What is required
According to the text on ESC's VM recovery, which recovery action is the default?

ESC has the following VM recovery types that you can specify when you deploy a VNF:
-
Auto Recovery
-
Manual Recovery
ESC supports recovery using the policy-driven framework, see Configuring a Recovery Policy Using the Policy-driven Framework for details.
There are three types of actions for a VM recovery that can be specified in the deployment data model:
-
REBOOT_THEN_REDEPLOY (default)—When a VM down event is received or the timer expires, the healing workflow first attempts to reboot the VM, if it fails
to reboot, then it attempts to redeploy the VM on the same host.
-
REBOOT_ONLY—When a VM down event is received or the timer expires, the healing workflow only attempts to reboot the VM.
-
REDEPLOY_ONLY—When a VM down event is received or the timer expires, the healing workflow only attempts to redeploy the VM.

Information shown
Simulation summary

orthorhombic Ti3Pt3Ge2Si in #44 was studied in r2SCAN+SOC (remark: doubtful: it includes the strain energy of another functional's geometry), where its ΔHf equals -1.0 eV per atom.
Within PET-OMat-S (machine-learned potential), tetragonal SnGe7S2Se4Te2 in #107 is found to have a ΔHf of -0.2 eV per atom.
Within DFT (PBEsol), tetragonal Pt3Cu2 in #83 is found to have a ΔHf of -0.1 eV per atom.
Ti2WCu in P4/mmm was studied in hybrid DFT (HSE06) (remark: doubtful: it includes the strain energy of another functional's geometry), where its ΔHf equals 0.0 eV per atom.
TaGe2 in P6222 was studied in SevenNet-0 (machine-learned potential), where its ΔHf equals -0.3 eV per atom.
A two-dimensional crystal of monoclinic In3Ga3S2Te4 in #8 (1L nanosheet) was studied in PET-MAD-S 1.6+D3(BJ) (machine-learned potential), where its ΔHf equals -0.4 eV per atom.
monoclinic InSiTe3 in #12 was studied in rVV10, where its ΔHf equals -0.2 eV per atom.
monoclinic Co6Pt2Ni in #12 was studied in DFT (r2SCAN) (remark: doubtful: it includes the strain energy of another functional's geometry), where its ΔHf equals -0.1 eV per atom.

The completed task
REBOOT_THEN_REDEPLOY